[Review] Marigold – Pinegrove

I get the feeling that Pinegrove knows exactly what they’re doing. The thing that they’ll have trouble coping with is, as once so elegantly put by some millionaires from Ireland, that the band is stuck within a moment that they can’t get out of (I’m paraphrasing here, folks.) Pinegrove is neither too young to claim a newfound discovery of Jeff Magnum (oh, who among us wouldn’t cheat, lie, and steal to be in exactly that situation, eh?) nor are they established enough to ride the wave of early 2000’s accolades from Pitchfork. They’re also from Jersey which dooms them profoundly and immediately. No, these fellas have entered their latest, Marigold, onto Rough Trade on the good grace of pretty vocals and even prettier production. Not an inherently poor plan, but one has to wonder – when is it going to get weird?

Pinegrove’s latest is the type of music some small town too-cool-for-school types with big city aspirations might listen to after they’ve exhausted all their options on a Friday night. It’s just unique enough to warrant “Phase’s” inclusion on a playlist generated from Spotify, but since when is a slight Western guitar considered “unique enough?” (The answer is “always.” See: CSNY, Pavement, Wilco, etc…)

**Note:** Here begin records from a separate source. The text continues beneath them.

First-principles data

Q: What does PBE+U give for Li$_{2}$ZnCrF$_{7}$ (lithium zinc chromium fluoride) (Ima2, No. 46)?
A: The a is 10.67 Å, the lattice parameter b is 6.804 Å and the c-axis lattice parameter is 7.631 Å.

Task: estimate the SevenNet-0 (machine-learned potential) result for PtNiAgCu5 (Pmm2) (remark: without LO-TO splitting).
Answer: ω$_{max}$(Γ) 235 cm-1

Task: estimate the PET-OMAD-S (machine-learned potential) result for wurtzite CdSe (P6$_{3}$mc, No. 186).
Answer: lowest optical phonon frequency at Γ (imaginary shown as negative) 31.75 cm-1

Task: estimate the DFT (r2SCAN) result for gamma-Si$_{3}$N$_{4}$ (Fd-3m, No. 227).
Answer: relative permittivity ε$_{r}$ (electronic contribution, averaged over directions) 4.912
In experiments on Si3N4 (amorphous), the electronic permittivity is 3.8.

Q: What does MACE-MPA-0 (machine-learned potential) give for SnGeHfZrO6 (R3m)?
A: The volume is 15.0 Å³ per atom.

Q: What does HSE06@PBE give for SrAu$_{2}$O$_{4}$ (strontium gold oxide) (I4$_{1}$/a, No. 88)?
A: The calculated lowest direct band-gap energy E$_{dir}$ is 3.243 eV.

Q: What does vdW-DF-C09 give for Sc2AgSiN4 (P-6m2) (in the unit cell of Sc2AgGeN4) (remark: doubtful)?
A: The density of electronic states g(E) within roughly 0.2 eV on either side of the Fermi level is 0.173 states/eV per atom.

Q: What does PET-OMat-S+D3(BJ) (machine-learned potential) give for MgCdCl4 (P2/m)?
A: The VRH shear modulus G is 10.13 GPa, the polycrystalline Young's modulus (Hill) is 26.23 GPa and the polycrystalline Poisson's ratio ν (Hill average) is 0.294.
DFT results

- amorphous InGaZnO4 of low density (4.75 g/cm³), O atom (bonded to 1 In, 1 Ga and 1 Zn; 3.09 Å from the defect) at interstitial H (charge -1; as a hydroxyl; nearest metals Zn at 2.4 Å, In at 2.7 Å, Ga at 3.0 Å, Zn at 3.4 Å and Zn at 4.0 Å): r²SCAN (remark: not checked against measurements; a learned potential made the glass; metals trap two of the electrons, and in HSE06 such forms are almost never as stable as charge +1; includes a lasting rearrangement of the glass; without the cell's charged background, about 0.2 eV higher per unit of positive charge; with the core hole its sign may differ) initial-state contribution to the O 1s binding energy shift from the average over O atoms in the defect-free film 0.14 eV, change in the atom's initial-state O 1s binding energy on introducing the defect -0.12 eV
- amorphous 3:1:1 indium-gallium-zinc oxide, O atom (bonded to 2 In, 1 Ga and 1 Zn; 3.92 Å from the defect) at interstitial H (charge -1; as H on metal; nearest metals In at 1.9 Å, In at 1.9 Å, Ga at 2.7 Å, Zn at 3.0 Å and Zn at 3.0 Å): r²SCAN (remark: not checked against measurements; a learned potential made the glass; usually not the lowest form at this charge; includes a lasting rearrangement of the glass; without the cell's charged background, about 0.2 eV higher per unit of positive charge; with the core hole its sign may differ) initial-state contribution to the O 1s binding energy shift from the average over O atoms in the defect-free film 0.13 eV, change in the atom's initial-state O 1s binding energy on introducing the defect -0.07 eV
- amorphous 2:1:1 indium-gallium-zinc oxide, O atom (bonded to 2 In and 1 Ga; 2.95 Å from the defect) at an O vacancy (charge 0; the missing O was bonded to 2 Ga and 1 Zn; nearest metals Ga at 1.4 Å, Ga at 1.5 Å, Zn at 2.1 Å, Ga at 2.8 Å and Ga at 3.7 Å): r²SCAN (remark: not checked against measurements; a learned potential made the glass; with the core hole its sign may differ) initial-state contribution to the O 1s binding energy shift from the average over O atoms in the defect-free film -0.35 eV, change in the atom's initial-state O 1s binding energy on introducing the defect -0.15 eV
- amorphous 1:3:2 indium-gallium-zinc oxide, O atom (bonded to 2 Ga and 1 Zn; 3.71 Å from the defect) at interstitial H (charge +1; as a hydroxyl; nearest metals Ga at 2.4 Å, In at 2.7 Å, In at 2.7 Å, Ga at 3.0 Å and Zn at 3.3 Å): r²SCAN (remark: not checked against measurements; a learned potential made the glass; without the cell's charged background, about 0.2 eV higher per unit of positive charge; with the core hole its sign may differ) initial-state contribution to the O 1s binding energy shift from the average over O atoms in the defect-free film 0.62 eV, change in the atom's initial-state O 1s binding energy on introducing the defect 0.07 eV
- amorphous 2:1:2 indium-gallium-zinc oxide, O atom (bonded to 1 In and 2 Ga; to 2 In and 2 Ga without the defect; 2.87 Å from the defect) at an O vacancy holding one H (charge +1; as H on metal; the missing O was bonded to 1 In, 1 Ga and 2 Zn; nearest metals Zn at 2.0 Å, Zn at 2.0 Å, Ga at 2.2 Å, In at 2.9 Å and Zn at 3.1 Å): r²SCAN (remark: not checked against measurements; a learned potential made the glass; includes a lasting rearrangement of the glass; without the cell's charged background, about 0.2 eV higher per unit of positive charge; with the core hole its sign may differ) initial-state contribution to the O 1s binding energy shift from the average over O atoms in the defect-free film -0.18 eV, change in the atom's initial-state O 1s binding energy on introducing the defect -0.09 eV
- In2O3 in the amorphous state, O atom (bonded to 3 In; to 4 In without the defect; 3.60 Å from the defect) at interstitial H (charge -1; as H on metal; nearest metals In at 1.8 Å, In at 2.2 Å, In at 2.8 Å, In at 3.4 Å and In at 3.5 Å): r²SCAN (remark: not checked against measurements; a learned potential made the glass; usually not the lowest form at this charge; without the cell's charged background, about 0.2 eV higher per unit of positive charge; with the core hole its sign may differ) initial-state contribution to the O 1s binding energy shift from the average over O atoms in the defect-free film 0.04 eV, change in the atom's initial-state O 1s binding energy on introducing the defect 0.17 eV
- amorphous indium zinc oxide with an atomic In:Zn ratio of 1:1, O atom (bonded to 4 In; 3.59 Å from the defect) at interstitial H (charge -1; as H on metal; nearest metals Zn at 1.7 Å, In at 1.8 Å, Zn at 2.7 Å, Zn at 2.8 Å and Zn at 2.8 Å): r²SCAN (remark: not checked against measurements; a learned potential made the glass; usually not the lowest form at this charge; without the cell's charged background, about 0.2 eV higher per unit of positive charge; with the core hole its sign may differ) initial-state contribution to the O 1s binding energy shift from the average over O atoms in the defect-free film 0.73 eV, change in the atom's initial-state O 1s binding energy on introducing the defect 0.00 eV
- amorphous In-Zn oxide (In:Zn = 1:3), O atom (bonded to 4 Zn; 2.70 Å from the defect) at interstitial H (charge -1; as H on metal; nearest metals Zn at 1.7 Å, Zn at 1.7 Å, Zn at 2.9 Å, In at 2.9 Å and Zn at 3.1 Å): r²SCAN (remark: not checked against measurements; a learned potential made the glass; usually not the lowest form at this charge; without the cell's charged background, about 0.2 eV higher per unit of positive charge; with the core hole its sign may differ) initial-state contribution to the O 1s binding energy shift from the average over O atoms in the defect-free film 0.10 eV, change in the atom's initial-state O 1s binding energy on introducing the defect -0.12 eV
- amorphous indium gallium oxide with an atomic In:Ga ratio of 1:1, O atom (bonded to 1 In and 2 Ga; 3.44 Å from the defect) at interstitial H (charge -1; as a hydroxyl; nearest metals Ga at 2.5 Å, In at 2.7 Å, Ga at 2.8 Å, In at 3.1 Å and Ga at 3.3 Å): r²SCAN (remark: not checked against measurements; a learned potential made the glass; it may ionize in a larger cell; metals trap two of the electrons, and in HSE06 such forms are almost never as stable as charge +1; includes a lasting rearrangement of the glass; without the cell's charged background, about 0.2 eV higher per unit of positive charge; with the core hole its sign may differ) initial-state contribution to the O 1s binding energy shift from the average over O atoms in the defect-free film -0.22 eV, change in the atom's initial-state O 1s binding energy on introducing the defect -0.65 eV
- amorphous In-Ga-Zn oxide (In:Ga:Zn = 1:3:6), O atom (bonded to 1 Ga and 2 Zn; 3.07 Å from the defect) at interstitial H (charge -1; as a hydroxyl; nearest metals Ga at 2.3 Å, Zn at 2.4 Å, Zn at 2.5 Å, Zn at 2.6 Å and Zn at 2.6 Å): r²SCAN (remark: not checked against measurements; a learned potential made the glass; metals trap two of the electrons, and in HSE06 such forms are almost never as stable as charge +1; includes a lasting rearrangement of the glass; without the cell's charged background, about 0.2 eV higher per unit of positive charge; with the core hole its sign may differ) initial-state contribution to the O 1s binding energy shift from the average over O atoms in the defect-free film -0.01 eV, change in the atom's initial-state O 1s binding energy on introducing the defect -0.17 eV
- amorphous In-Ga-Zn oxide (In:Ga:Zn = 1:1:4), O atom (bonded to 1 In, 1 Ga and 1 Zn; 3.15 Å from the defect) at interstitial H (charge -1; as a hydroxyl; nearest metals Ga at 2.4 Å, Zn at 2.5 Å, Zn at 2.6 Å, Ga at 2.8 Å and Ga at 3.0 Å): r²SCAN (remark: not checked against measurements; a learned potential made the glass; it may ionize in a larger cell; metals trap two of the electrons, and in HSE06 such forms are almost never as stable as charge +1; without the cell's charged background, about 0.2 eV higher per unit of positive charge; with the core hole its sign may differ) initial-state contribution to the O 1s binding energy shift from the average over O atoms in the defect-free film -0.18 eV, change in the atom's initial-state O 1s binding energy on introducing the defect 0.03 eV
- amorphous 4:2:3 indium-gallium-zinc oxide, O atom (bonded to 2 In and 2 Ga; 2.90 Å from the defect) at interstitial H (charge +1; as a hydroxyl; nearest metals Zn at 2.2 Å, Zn at 2.6 Å, In at 2.6 Å, In at 2.7 Å and In at 2.8 Å): r²SCAN (remark: not checked against measurements; a learned potential made the glass; without the cell's charged background, about 0.2 eV higher per unit of positive charge; with the core hole its sign may differ) initial-state contribution to the O 1s binding energy shift from the average over O atoms in the defect-free film -0.11 eV, change in the atom's initial-state O 1s binding energy on introducing the defect -0.02 eV
- amorphous indium gallium oxide with an atomic In:Ga ratio of 1:2, O atom (bonded to 2 In and 2 Ga; 2.61 Å from the defect) at an O vacancy (charge 0; the missing O was bonded to 1 In and 3 Ga; nearest metals In at 1.8 Å, Ga at 1.9 Å, Ga at 2.3 Å, Ga at 2.3 Å and Ga at 3.2 Å): r²SCAN (remark: not checked against measurements; a learned potential made the glass; with the core hole its sign may differ) initial-state contribution to the O 1s binding energy shift from the average over O atoms in the defect-free film 0.55 eV, change in the atom's initial-state O 1s binding energy on introducing the defect 0.29 eV
- amorphous 3:1:2 indium-gallium-zinc oxide, O atom (bonded to 2 In and 2 Zn; 3.59 Å from the defect) at an O vacancy (charge +2; the missing O was bonded to 2 In and 2 Zn; nearest metals Zn at 2.1 Å, In at 2.4 Å, In at 2.5 Å, Zn at 2.5 Å and In at 3.2 Å): r²SCAN (remark: not checked against measurements; a learned potential made the glass; without the cell's charged background, about 0.2 eV higher per unit of positive charge; with the core hole its sign may differ) initial-state contribution to the O 1s binding energy shift from the average over O atoms in the defect-free film 0.34 eV, change in the atom's initial-state O 1s binding energy on introducing the defect -0.17 eV
- amorphous 1:4:1 indium-gallium-zinc oxide, O atom (neighbours Ga at 1.85 Å (which has 4 O), Ga at 1.86 Å (4 O), Ga at 1.97 Å (5 O)), sample 2, generated by quenching, no defect introduced: r²SCAN (remark: not checked against measurements; a learned potential made the glass) initial-state contribution to the O 1s binding energy shift from the average over O atoms in the defect-free film 0.11 eV
- amorphous 10:1:1 indium-gallium-zinc oxide, O atom (bonded to 4 In; 3.61 Å from the defect) at interstitial H (charge -1; as H on metal; nearest metals In at 1.8 Å, In at 1.9 Å, Ga at 3.1 Å, Ga at 3.3 Å and In at 3.3 Å): r²SCAN (remark: not checked against measurements; a learned potential made the glass; usually not the lowest form at this charge; includes a lasting rearrangement of the glass; without the cell's charged background, about 0.2 eV higher per unit of positive charge; with the core hole its sign may differ) initial-state contribution to the O 1s binding energy shift from the average over O atoms in the defect-free film -0.01 eV, change in the atom's initial-state O 1s binding energy on introducing the defect -0.11 eV
- amorphous 5:1:3 indium-gallium-zinc oxide, O atom (bonded to 2 In, 1 Ga and 1 Zn; 3.87 Å from the defect) at interstitial H (charge +1; as a hydroxyl; nearest metals Zn at 2.3 Å, In at 2.6 Å, In at 2.7 Å, In at 2.7 Å and Zn at 3.0 Å): r²SCAN (remark: not checked against measurements; a learned potential made the glass; without the cell's charged background, about 0.2 eV higher per unit of positive charge; with the core hole its sign may differ) initial-state contribution to the O 1s binding energy shift from the average over O atoms in the defect-free film 1.22 eV, change in the atom's initial-state O 1s binding energy on introducing the defect 0.05 eV
- amorphous indium gallium oxide with an atomic In:Ga ratio of 2:1, O atom (bonded to 2 In and 1 Ga; to 3 In and 1 Ga without the defect; 2.71 Å from the defect) at an O vacancy (charge 0; the missing O was bonded to 1 In and 2 Ga; nearest metals Ga at 2.0 Å, In at 2.1 Å, Ga at 2.3 Å, In at 2.4 Å and In at 3.2 Å): r²SCAN (remark: not checked against measurements; a learned potential made the glass; with the core hole its sign may differ) initial-state contribution to the O 1s binding energy shift from the average over O atoms in the defect-free film -0.09 eV, change in the atom's initial-state O 1s binding energy on introducing the defect -0.29 eV
- amorphous 4:1:1 indium-gallium-zinc oxide, O atom (bonded to 3 In; to 4 In without the defect; 3.24 Å from the defect) at an O vacancy holding one H (charge -1; as H on metal; the missing O was bonded to 2 In and 1 Ga; nearest metals In at 1.7 Å, In at 1.8 Å, In at 2.1 Å, In at 3.0 Å and In at 3.6 Å): r²SCAN (remark: not checked against measurements; a learned potential made the glass; it may ionize in a larger cell; metals trap two of the electrons, and in HSE06 such forms are almost never as stable as charge +1; without the cell's charged background, about 0.2 eV higher per unit of positive charge; with the core hole its sign may differ) initial-state contribution to the O 1s binding energy shift from the average over O atoms in the defect-free film -0.46 eV, change in the atom's initial-state O 1s binding energy on introducing the defect -0.19 eV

I do appreciate the journey of hopelessness chronicled on record, and there’s always a distinct comfort in realizing that there is indeed still sad bastard music receiving acclaim. But for how long can this trend hold true? Sure, Pinegrove sounds sad enough, but I’m not fully convinced they’re aware of what dire straights they’re in.

And lo, an idea penetrated my thick noggin. What if, and stay with me here, this is one of those unique middle of the road apathy records? No sarcasm is suggested at this probing idea. Marigold might just be the first true neutral-neutral album of the decade. What’s first chalked up as non-committal might simply be the balanced exploration of both negative and positive. Why, “Neighbor” has got to be one of the most ordinary tracks I’ve heard in some time, but there’s beautiful about that. It could be that Pinegrove wants to promote the idea of, as a purple bespectacled philosopher once put it, feeling stuck in the middle without a way out (or something like that.)

Perhaps the trend of 2020 will be more apathy and middle ground, a place people much smarter than I have described as “mindful.” It may not have the bravado of slackers nor the decadence of Grammy nominees, but that’s just fine. There ought to be more room for normalcy.